Citing the late arrival of 65- and 45-nanometer design tools to the market, Gartner Dataquest forecasts that the EDA market declined roughly 0.6 percent in 2005, coming in at an estimated $3.96 billion. The market research company forecasts EDA revenue will rise to 4.27 billion in 2006, 4.65 billion in 2007, 5.15 billion in 2008 and 5.69 billion in 2009.
Citing the lack of ESL tools, Gartner Dataquest forecasts that the RTL tool market will grow more than 9.8 percent in 2006, reaching nearly $1.4 billion. The forecast calls for RTL growth to reach 1.52 billion in 2007, 1.64 billion in 2008 and 1.78 billion in 2009, an overall CAGR of 7 percent.
"Once the move to ESL is complete, the RTL market will be a small to no-growth market," the report states.
The report points to a feeling within the design community that ESL and design-for-manufacturing (DFM) challenges, which were the talk of the industry for much of 2005, will completely revamp the EDA market, displacing leaders Cadence Design Systems Inc., Synopsys Inc. and Mentor Graphics Corp. According to the report, unidentified design experts draw a parallel between the current situation and that which took place in the 1980s, when then-startups Cadence and Synopsys offered RTL tools that displaced the dominant EDA vendors of the time, such as Daisy Systems Corp. and Valid Logic Systems.
"This is the inflection point we've been talking about," the report said.
The report also decimates the idea that there is currently a "DFM market." Instead, the report asserts, "DFM seems to be a general term, similar to verification, which includes multiple markets." The best use of the term, the report says, is as an adjective used to describe a tool "DFM-aware router" is presented as an example.
Using data from 2004, the Gartner Dataquest report also breaks down company market share in each of the various EDA markets.

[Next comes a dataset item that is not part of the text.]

"structure_from_the_learned_potential": {"lattice_angstrom": [[4.174, 8.349, 0.0], [-8.349, 4.174, 0.0], [0.524, -2.649, 38.702]], "species": ["Ag", "Mg", "Mg", "Ag", "Ag", "Mg", "Mg", "Ag", "Ag", "Mg", "Ag", "P", "Mg", "Mg", "Mg", "Mg", "Mg", "Mg", "P", "P", "P", "P", "P", "In", "In", "In", "In", "In", "P", "P", "P", "P", "P", "In", "In", "In", "In", "In", "P", "P", "P", "P", "P", "In", "In", "In", "In", "In", "P", "P", "P", "P", "P", "In", "In", "In", "In", "In", "P", "P", "P", "P", "P", "In", "In", "In", "In", "In", "P", "P", "P", "P", "P", "In", "In", "In", "In", "In", "P", "P", "P", "P", "P", "In", "In", "In", "In", "In", "P", "P", "P", "P", "P", "In", "In", "In", "In", "In", "P", "P", "P", "P", "P", "Mg", "Mg", "Mg", "Mg", "Mg", "Ag", "Ag", "Ag", "Ag", "Mg", "Mg", "Ag", "Ag", "Mg", "Mg", "Mg", "Mg", "Ag", "Mg", "Ag", "Mg", "Ag", "Mg", "Ag", "Mg", "Ag", "Mg", "Ag", "Mg", "Ag", "Mg", "Ag", "Mg", "Ag", "Mg", "Ag", "Mg", "Ag", "Mg", "Ag", "Mg", "Ag"], "cartesian_positions_angstrom": [[-0.174, 8.223, -16.004], [-4.725, 2.586, -15.752], [-7.74, 3.843, -15.768], [0.518, 2.747, -15.737], [-5.182, 5.205, -15.716], [-1.911, 1.408, -15.84], [0.7, 5.568, -15.658], [-2.822, 9.426, -15.834], [-5.289, 8.076, -15.77], [-2.662, 6.749, -15.538], [-2.144, 4.112, -15.58], [2.18, 7.524, -14.763], [-6.318, 6.334, -13.489], [-3.878, 4.278, -13.285], [-0.561, 4.046, -13.238], [0.107, 8.298, -13.235], [-4.036, 8.61, -13.302], [3.538, 8.285, -12.762], [-4.112, 2.128, -11.966], [-0.079, 6.17, -11.942], [-4.222, 6.391, -11.932], [0.058, 2.103, -11.785], [-4.137, 10.416, -11.682], [-1.981, 10.452, -10.372], [-2.079, 6.293, -10.38], [2.001, 6.171, -10.387], [-2.16, 2.104, -10.318], [-6.2, 6.264, -10.234], [2.069, 8.313, -8.91], [-2.11, 4.202, -8.87], [-2.066, 8.358, -8.876], [-6.223, 4.15, -8.834], [2.069, 4.178, -8.804], [0.008, 8.337, -7.391], [-4.164, 4.179, -7.345], [-4.151, 8.372, -7.387], [-0.016, -0.012, -7.42], [-0.032, 4.167, -7.365], [-4.171, 2.072, -5.9], [-4.168, 6.281, -5.9], [-4.172, 10.448, -5.904], [-0.008, 2.064, -5.911], [0.0, 6.259, -5.899], [2.087, 6.262, -4.428], [-2.087, 2.087, -4.428], [-2.087, 6.262, -4.428], [-2.087, 10.436, -4.428], [-6.262, 6.262, -4.428], [2.087, 8.349, -2.952], [-2.087, 4.174, -2.952], [-2.087, 8.349, -2.952], [-6.262, 4.174, -2.952], [2.087, 4.174, -2.952], [-4.174, 8.349, -1.476], [0.0, 0.0, -1.476], [0.0, 4.174, -1.476], [0.0, 8.349, -1.476], [-4.174, 4.174, -1.476], [-4.174, 10.436, 0.0], [0.0, 2.087, 0.0], [0.0, 6.262, 0.0], [-4.174, 2.087, 0.0], [-4.174, 6.262, 0.0], [-2.087, 6.262, 1.476], [-2.087, 10.436, 1.476], [-6.262, 6.262, 1.476], [2.087, 6.262, 1.476], [-2.087, 2.087, 1.476], [-2.087, 8.349, 2.952], [-6.262, 4.174, 2.952], [2.087, 4.174, 2.952], [2.087, 8.349, 2.952], [-2.087, 4.174, 2.952], [0.0, 4.174, 4.428], [0.0, 8.349, 4.428], [-4.174, 4.174, 4.428], [-4.174, 8.349, 4.428], [0.0, 0.0, 4.428], [-0.007, 6.26, 5.9], [-4.168, 2.089, 5.902], [-4.164, 6.26, 5.9], [-4.174, 10.435, 5.898], [-0.007, 2.088, 5.9], [-6.262, 6.263, 7.367], [2.083, 6.279, 7.376], [-2.088, 2.105, 7.396], [-2.086, 6.251, 7.397], [-2.086, 10.424, 7.378], [2.083, 4.18, 8.829], [-6.264, 4.173, 8.833], [2.095, 8.361, 8.853], [-2.089, 8.341, 8.857], [-2.086, 4.177, 8.906], [0.007, 8.355, 10.33], [-4.193, 8.346, 10.322], [-8.336, 4.191, 10.335], [0.041, 4.15, 10.362], [-4.217, 4.192, 10.356], [-4.165, 10.438, 11.768], [-4.248, 6.284, 11.839], [0.02, 2.072, 11.862], [0.08, 6.274, 11.882], [-0.064, 10.429, 11.89], [-2.126, 6.058, 13.032], [-2.075, 2.407, 13.106], [2.233, 6.528, 13.223], [-2.214, 10.181, 13.228], [-6.283, 6.258, 13.266], [0.033, 8.359, 13.644], [-3.351, 4.775, 15.446], [-0.803, 3.416, 15.604], [-4.173, 10.37, 15.549], [-0.334, 0.658, 15.618], [-3.877, 7.527, 15.585], [1.549, 7.511, 15.8], [-1.593, 9.036, 15.768], [1.731, 4.719, 15.77], [-3.24, 1.909, 15.847], [-5.891, 3.484, 15.87], [-0.974, 6.308, 15.771], [-6.292, 6.19, 15.967], [-0.033, 8.28, 18.146], [-1.767, 1.261, 18.14], [-2.073, 4.09, 18.136], [0.356, 5.521, 18.045], [-2.809, 9.695, 18.126], [-4.514, 2.69, 18.248], [-4.804, 5.446, 18.163], [-2.463, 6.924, 18.096], [2.82, 6.861, 18.115], [-7.305, 4.18, 18.203], [0.607, 2.75, 18.233], [-5.213, 8.191, 18.15], [-1.043, 6.193, 20.404], [1.38, 7.585, 20.516], [-3.099, 2.013, 20.63], [-0.632, 3.434, 20.856], [-3.864, 7.546, 20.631], [-1.458, 8.985, 20.607], [-5.909, 3.437, 20.605], [-3.433, 4.769, 20.517], [1.788, 4.819, 20.444], [-4.141, 10.418, 20.43], [-0.369, 0.668, 20.573], [-6.264, 6.185, 20.52]]}, "structure_relaxed_in_r2scan": {"lattice_angstrom": [[4.174, 8.349, 0.0], [-8.349, 4.174, 0.0], [0.486, -2.684, 38.68]], "species": ["Ag", "Mg", "Mg", "Ag", "Ag", "Mg", "Mg", "Ag", "Ag", "Mg", "Ag", "P", "Mg", "Mg", "Mg", "Mg", "Mg", "Mg", "P", "P", "P", "P", "P", "In", "In", "In", "In", "In", "P", "P", "P", "P", "P", "In", "In", "In", "In", "In", "P", "P", "P", "P", "P", "In", "In", "In", "In", "In", "P", "P", "P", "P", "P", "In", "In", "In", "In", "In", "P", "P", "P", "P", "P", "In", "In", "In", "In", "In", "P", "P", "P", "P", "P", "In", "In", "In", "In", "In", "P", "P", "P", "P", "P", "In", "In", "In", "In", "In", "P", "P", "P", "P", "P", "In", "In", "In", "In", "In", "P", "P", "P", "P", "P", "Mg", "Mg", "Mg", "Mg", "Mg", "Ag", "Ag", "Ag", "Ag", "Mg", "Mg", "Ag", "Ag", "Mg", "Mg", "Mg", "Mg", "Ag", "Mg", "Ag", "Mg", "Ag", "Mg", "Ag", "Mg", "Ag", "Mg", "Ag", "Mg", "Ag", "Mg", "Ag", "Mg", "Ag", "Mg", "Ag", "Mg", "Ag", "Mg", "Ag", "Mg", "Ag"], "cartesian_positions_angstrom": [[-0.176, 8.235, -15.989], [-4.722, 2.584, -15.689], [-7.762, 3.83, -15.762], [0.543, 2.749, -15.76], [-5.182, 5.22, -15.728], [-1.89, 1.42, -15.837], [0.672, 5.58, -15.642], [-2.823, 9.436, -15.85], [-5.279, 8.087, -15.776], [-2.62, 6.765, -15.557], [-2.12, 4.12, -15.581], [2.174, 7.528, -14.777], [-6.337, 6.304, -13.467], [-3.853, 4.278, -13.238], [-0.561, 4.069, -13.211], [0.115, 8.296, -13.215], [-4.011, 8.591, -13.296], [3.526, 8.283, -12.759], [-4.133, 2.126, -11.975], [-0.07, 6.176, -11.933], [-4.249, 6.396, -11.936], [0.052, 2.101, -11.8], [-4.146, 10.408, -11.697], [-1.997, 10.457, -10.377], [-2.077, 6.295, -10.378], [2.009, 6.165, -10.386], [-2.171, 2.104, -10.325], [-6.22, 6.267, -10.222], [2.07, 8.313, -8.918], [-2.114, 4.203, -8.878], [-2.07, 8.364, -8.882], [-6.229, 4.151, -8.837], [2.069, 4.18, -8.798], [0.009, 8.337, -7.396], [-4.165, 4.178, -7.347], [-4.149, 8.369, -7.385], [-0.018, -0.011, -7.419], [-0.036, 4.167, -7.364], [-4.172, 2.073, -5.906], [-4.169, 6.279, -5.904], [-4.174, 10.448, -5.908], [-0.009, 2.067, -5.916], [-0.001, 6.262, -5.905], [2.087, 6.262, -4.428], [-2.087, 2.087, -4.428], [-2.087, 6.262, -4.428], [-2.087, 10.436, -4.428], [-6.262, 6.262, -4.428], [2.087, 8.349, -2.952], [-2.087, 4.174, -2.952], [-2.087, 8.349, -2.952], [-6.262, 4.174, -2.952], [2.087, 4.174, -2.952], [-4.174, 8.349, -1.476], [0.0, 0.0, -1.476], [0.0, 4.174, -1.476], [0.0, 8.349, -1.476], [-4.174, 4.174, -1.476], [-4.174, 10.436, 0.0], [0.0, 2.087, 0.0], [0.0, 6.262, 0.0], [-4.174, 2.087, 0.0], [-4.174, 6.262, 0.0], [-2.087, 6.262, 1.476], [-2.087, 10.436, 1.476], [-6.262, 6.262, 1.476], [2.087, 6.262, 1.476], [-2.087, 2.087, 1.476], [-2.087, 8.349, 2.952], [-6.262, 4.174, 2.952], [2.087, 4.174, 2.952], [2.087, 8.349, 2.952], [-2.087, 4.174, 2.952], [0.0, 4.174, 4.428], [0.0, 8.349, 4.428], [-4.174, 4.174, 4.428], [-4.174, 8.349, 4.428], [0.0, 0.0, 4.428], [-0.009, 6.261, 5.904], [-4.17, 2.091, 5.908], [-4.168, 6.262, 5.904], [-4.175, 10.437, 5.901], [-0.007, 2.09, 5.905], [-6.262, 6.266, 7.371], [2.083, 6.278, 7.374], [-2.088, 2.111, 7.399], [-2.088, 6.251, 7.398], [-2.089, 10.43, 7.379], [2.082, 4.186, 8.837], [-6.267, 4.176, 8.842], [2.098, 8.363, 8.852], [-2.097, 8.345, 8.857], [-2.091, 4.184, 8.917], [0.005, 8.366, 10.31], [-4.194, 8.353, 10.329], [-8.34, 4.198, 10.34], [0.04, 4.158, 10.367], [-4.222, 4.198, 10.366], [-4.16, 10.446, 11.772], [-4.257, 6.29, 11.845], [0.014, 2.086, 11.859], [0.06, 6.301, 11.892], [-0.052, 10.422, 11.896], [-2.143, 6.07, 13.023], [-2.066, 2.368, 13.114], [2.226, 6.487, 13.196], [-2.201, 10.181, 13.202], [-6.295, 6.255, 13.244], [0.037, 8.367, 13.647], [-3.31, 4.77, 15.557], [-0.807, 3.423, 15.661], [-4.178, 10.364, 15.603], [-0.326, 0.669, 15.651], [-3.877, 7.514, 15.567], [1.57, 7.498, 15.775], [-1.589, 9.044, 15.77], [1.746, 4.705, 15.789], [-3.238, 1.895, 15.858], [-5.877, 3.492, 15.896], [-0.942, 6.318, 15.735], [-6.286, 6.177, 15.957], [-0.029, 8.272, 18.129], [-1.745, 1.272, 18.153], [-2.067, 4.085, 18.185], [0.343, 5.514, 18.001], [-2.808, 9.699, 18.123], [-4.502, 2.682, 18.24], [-4.809, 5.443, 18.141], [-2.461, 6.911, 18.051], [2.797, 6.854, 18.124], [-7.338, 4.179, 18.216], [0.626, 2.758, 18.206], [-5.18, 8.197, 18.118], [-1.05, 6.169, 20.363], [1.329, 7.59, 20.547], [-3.108, 2.011, 20.627], [-0.639, 3.418, 20.838], [-3.86, 7.532, 20.581], [-1.453, 8.967, 20.641], [-5.908, 3.424, 20.57], [-3.442, 4.761, 20.525], [1.778, 4.825, 20.427], [-4.142, 10.426, 20.436], [-0.405, 0.661, 20.566], [-6.288, 6.176, 20.505]]}}], "notes_on_the_results": {"notes": ["in cells 1, 2 and 3 the two interfaces together are rich in the semiconductor's anions, as the search could choose among a face's endings and add atoms; a real contact with fewer to draw on could have another barrier", "at electron barriers under 0.09 eV the Fermi level is inside r²SCAN's own conduction band, whose electrons may hold the barrier up", "in 2 of its 3 cells the two crystals have mixed, so the interface isn't abrupt: the barrier there is that of the mixed layer found, and not of the contact's own crystal and face, and the interface energy includes the heat of that reaction, as far as this thin cell and short search let it go", "the search could add or remove atoms at the chemical potentials given, as if from a reservoir, and the interface energy includes what that gained; had the two crystals been their only source, with pure elements left over, the same cells would give 0.73 J/m², or less if those elements reacted in turn"]}, "run_times": ["structure search with the learned potential PET-MAD, 3 runs (145 to 167 atoms): 536 to 789 s each on 16 vCPUs (AMD EPYC).", "r²SCAN relaxation in our DFT code, 3 runs (145 to 167 atoms): 191 to 304 s each on 16 vCPUs (AMD EPYC, Intel Xeon).", "r²SCAN single point in our DFT code (159 atoms): 1,156 s on 16 vCPUs (AMD EPYC).", "r²SCAN single point in our DFT code (167 atoms): 206 s on 60 vCPUs (Intel Xeon).", "r²SCAN single point in our DFT code (145 atoms): 300 s on 16 vCPUs (AMD EPYC)."]}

The MathWorks leapt to the top of the ESL design and simulation in 2004, capturing 33 percent of the market, the report states. Synopsys, with 26 percent, and CoWare Inc., with 19 percent, were the only other companies with double digit market share in this space. Cadence, which had 28 percent market share in this space in 2003, according to Gartner Dataquest's
2004 market trends report, saw its share erode to 8 percent.
In the $263-million logic synthesis market, Synopsys maintains a dominant 85 percent market share, according to the report, which forecasts that this market will slowly but steadily, reaching $291 million in 2006 and $329 million in 2009.